== Problem statement ==
According to the text about Little Loretto, on what date was the Little Society of the Friends of Mary under the Cross of Jesus founded?

Posted on November 1, 2018, by Joy Jensen SL

Little Loretto occupies a sacred place in Loretto’s history and memory. The landscape of Little Loretto evokes what is precious in Loretto spirituality. Little Loretto is an example of landscape spirituality in the American experience. In writing about landscape spirituality Belden Lane claims that “to experience a place as sacred is to participate, knowingly or unknowingly, in a whole history of cultural tensions and conflicting claims, even ecological shifts in the terrain itself.”

The Little Society of the Friends of Mary under the Cross of Jesus, as Father Charles Nerinckx termed them, was founded April 25, 1812, and was the first congregation of women religious founded in the United States. Little Loretto qualifies as a sacred landscape because an ordinary place in America became extraordinary due to the spirituality that was practiced there. Lane offers four axioms, or rules, to identify sacred spaces.

First, the ordinary would be constructed as a place for the holy. The first sisters moved to an ordinary place in the neighborhood of St. Charles Church. Their calling was experienced as meaningful in a place that was identified not only with hardship but also with a joyful life and abandonment to God. The sisters never quailed in the face of the future, experiencing as they did cold and hunger. They inscribed on their hearts the motto from Father Nerinckx: “Never forsake Providence and Providence will never forsake you.”

Second, sacred space is ordinary space ritually made extraordinary. Little Loretto was built on ordinary terrain, but the call to abandonment to God made it into a sacred landscape. Because of reverence for God, who was to dwell there, the logs intended for the walls of the church were squared. Since the church was not completed immediately, the weather-boarded area between the proposed church and convent was used as an oratory. An altar was set up along with a statue of the Blessed Virgin. Mass was offered as often as possible, and the sisters and scholars prayed their daily devotions there. During the years before the move to St. Stephen’s Farm many rituals were performed in this sacred space.

Third, openness to the particular place of God is an openness to the God of all places. Openness was part of Little Loretto. The sisters did not know what would happen to them when Father Nerinckx left them for Missouri in 1824. When the priest departed, he left the sisters with parting words about openness to God: “If you inquire whether I know what will become of you, this I cannot tell you … you will undergo great changes from your present state. …”

Fourth, sacred space is at once a tendency alternately toward localization and universalization. There is in spirituality a pull between the local and the universal. The Society had a thriving school at Little Loretto, their “monastery,” but as their numbers increased they opened other schools, moving from the local to the universal. Between the years 1815 and 1817 the Society numbers increased to 10. A branch house was opened at Holy Mary, named Calvary, in 1816. A second branch house was opened on Pottinger’s Creek in 1818. Gethsemani was opened in 1818. The sisters were called to move from their local space to the universal — to the West, to China, to Latin America and now to Pakistan.

== Entries shown ==
Machine-learning estimates for possibly hypothetical materials (not first-principles results):

With ML-r²SCAN, we obtain for Ca6BiGa5 (No. 71) an imaginary part of the interband dielectric function at 2 eV of 10.7.

With ML-r²SCAN, we obtain for Sc3Au2In4 (C2/m) an imaginary part of the interband dielectric function at 2 eV of 19.4.

Calculations on NaCuIn6 (No. 123) with ML-r²SCAN yield an imaginary part of the interband dielectric function at 2 eV of 25.0.

With ML-r²SCAN, we obtain for Mg8Cu3Rh2Au3 (No. 188) an imaginary part of the interband dielectric function at 2 eV of 13.4.

Calculations on SrScPt2Ga2 (No. 164) with ML-r²SCAN yield an imaginary part of the interband dielectric function at 2 eV of 11.9.

Calculations on Zr6RhIn2 (No. 189) with ML-r²SCAN yield an imaginary part of the interband dielectric function at 2 eV of 19.6.

Calculations on Zr3BPt2ZnIn2 (No. 38) with ML-r²SCAN yield an imaginary part of the interband dielectric function at 2 eV of 25.7.

Calculations on Zr7Ti7Nb7NiPd3Pt7 (No. 99) with ML-r²SCAN yield an imaginary part of the interband dielectric function at 2 eV of 28.0.

Calculations on Sc6RhZn5 (No. 71) with ML-r²SCAN yield an imaginary part of the interband dielectric function at 2 eV of 14.4.

Calculations on Zr8AsPdC5 (P-6m2) with ML-r²SCAN yield an imaginary part of the interband dielectric function at 2 eV of 14.0.

Calculations on CaPd2In2 (No. 11) with ML-r²SCAN yield an imaginary part of the interband dielectric function at 2 eV of 11.4.

Calculations on Sc3V3WN5 (R3m) with ML-r²SCAN yield an imaginary part of the interband dielectric function at 2 eV of 18.5.

With ML-r²SCAN, we obtain for Mn2TiBi (No. 225) an imaginary part of the interband dielectric function at 2 eV of 22.9.

With ML-r²SCAN, we obtain for CaIrPtAg (No. 38) an imaginary part of the interband dielectric function at 2 eV of 19.5.

Calculations on TaTiRh (No. 99) with ML-r²SCAN yield an imaginary part of the interband dielectric function at 2 eV of 27.3.

With ML-r²SCAN, we obtain for MgZnSn5 (P4/mmm) an imaginary part of the interband dielectric function at 2 eV of 21.5.

Calculations on Hf4ScS3 (No. 35) with ML-r²SCAN yield an imaginary part of the interband dielectric function at 2 eV of 18.6.

Calculations on NbOsSn (No. 216) with ML-r²SCAN yield an imaginary part of the interband dielectric function at 2 eV of 16.1.

Calculations on Ni18AgGe3Mo2 (No. 166) with ML-r²SCAN yield an imaginary part of the interband dielectric function at 2 eV of 28.2.

Calculations on La4GeSbO2 (P2/m) with ML-r²SCAN+rVV10 yield an imaginary part of the interband dielectric function at 2 eV of 7.8.

Calculations on Hf3Ti2Rh3 (No. 193) with ML-r²SCAN yield an imaginary part of the interband dielectric function at 2 eV of 25.0.

Calculations on HfNb10Sb2As4P3 (P2221) with ML-r²SCAN yield an imaginary part of the interband dielectric function at 2 eV of 21.9.

Calculations on Y2IrSi (No. 225) with ML-r²SCAN yield an imaginary part of the interband dielectric function at 2 eV of 12.0.

Calculations on PtHf2S5 (No. 164) with ML-r²SCAN+rVV10 yield an imaginary part of the interband dielectric function at 2 eV of 4.96.

Calculations on LuGa15Fe2Cu6Se15 (No. 47) with ML-r²SCAN yield an imaginary part of the interband dielectric function at 2 eV of 9.5.

Calculations on Sc5Co2Cu4Ni5 (No. 215) with ML-r²SCAN yield an imaginary part of the interband dielectric function at 2 eV of 19.9.

With ML-r²SCAN, we obtain for Lu2UCrB10 (No. 176) an imaginary part of the interband dielectric function at 2 eV of 17.4.

With ML-r²SCAN, we obtain for Hf2Pd3Rh2 (No. 164) an imaginary part of the interband dielectric function at 2 eV of 20.8.

Calculations on Y3IrZn2 (No. 216) with ML-r²SCAN yield an imaginary part of the interband dielectric function at 2 eV of 12.0.

Calculations on Hf2AuO (No. 63) with ML-r²SCAN yield an imaginary part of the interband dielectric function at 2 eV of 20.0.

With ML-r²SCAN, we obtain for Ni3Al (No. 99) an imaginary part of the interband dielectric function at 2 eV of 20.5.

Calculations on TiBr (P-62m) with ML-r²SCAN yield an imaginary part of the interband dielectric function at 2 eV of 10.6.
compound & theory & remark & valence-band offset (first layer minus the second layer) [eV] \\
\hline
β-Ga1.75In0.25O3/β-In0.5Al1.5O3 heterojunction on β-Al0.75Ga1.25O3(001) & an ML model of a dielectric-dependent hybrid + spin-orbit coupling & this method failed a lab check & 0.25 \\
Pb0.5Ba0.5HfO3/LaScO3 heterojunction on LaScO3(001) & an ML model of a dielectric-dependent hybrid + spin-orbit coupling & this method failed a lab check & 0.47 \\
PbHfO3/SrZrO3 heterojunction on CaTiO3(001) & an ML model of a dielectric-dependent hybrid + spin-orbit coupling & this method failed a lab check & 1.32 \\
β-Al0.75In0.25GaO3/β-Al1.25Ga0.75O3 on β-Al0.25In0.5Ga1.25O3(−201) & an ML model of a dielectric-dependent hybrid + spin-orbit coupling & this method failed a lab check & 0.26 \\
BiSc0.5In0.5O3/KTaO3 on KTaO3(001) & an ML model of a dielectric-dependent hybrid + spin-orbit coupling & this method failed a lab check & 0.89 \\
SrTi0.5Sn0.5O3/Ba0.5Sr0.5Hf0.25Ti0.75O3 heterojunction on AgNbO3(001) & an ML model of a dielectric-dependent hybrid + spin-orbit coupling & this method failed a lab check & -0.43 \\
YLuO3/NaTaO3 heterojunction on NaNbO3(001) & an ML model of a dielectric-dependent hybrid + spin-orbit coupling & this method failed a lab check & 0.81 \\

== Exercise output ==
April 25, 1812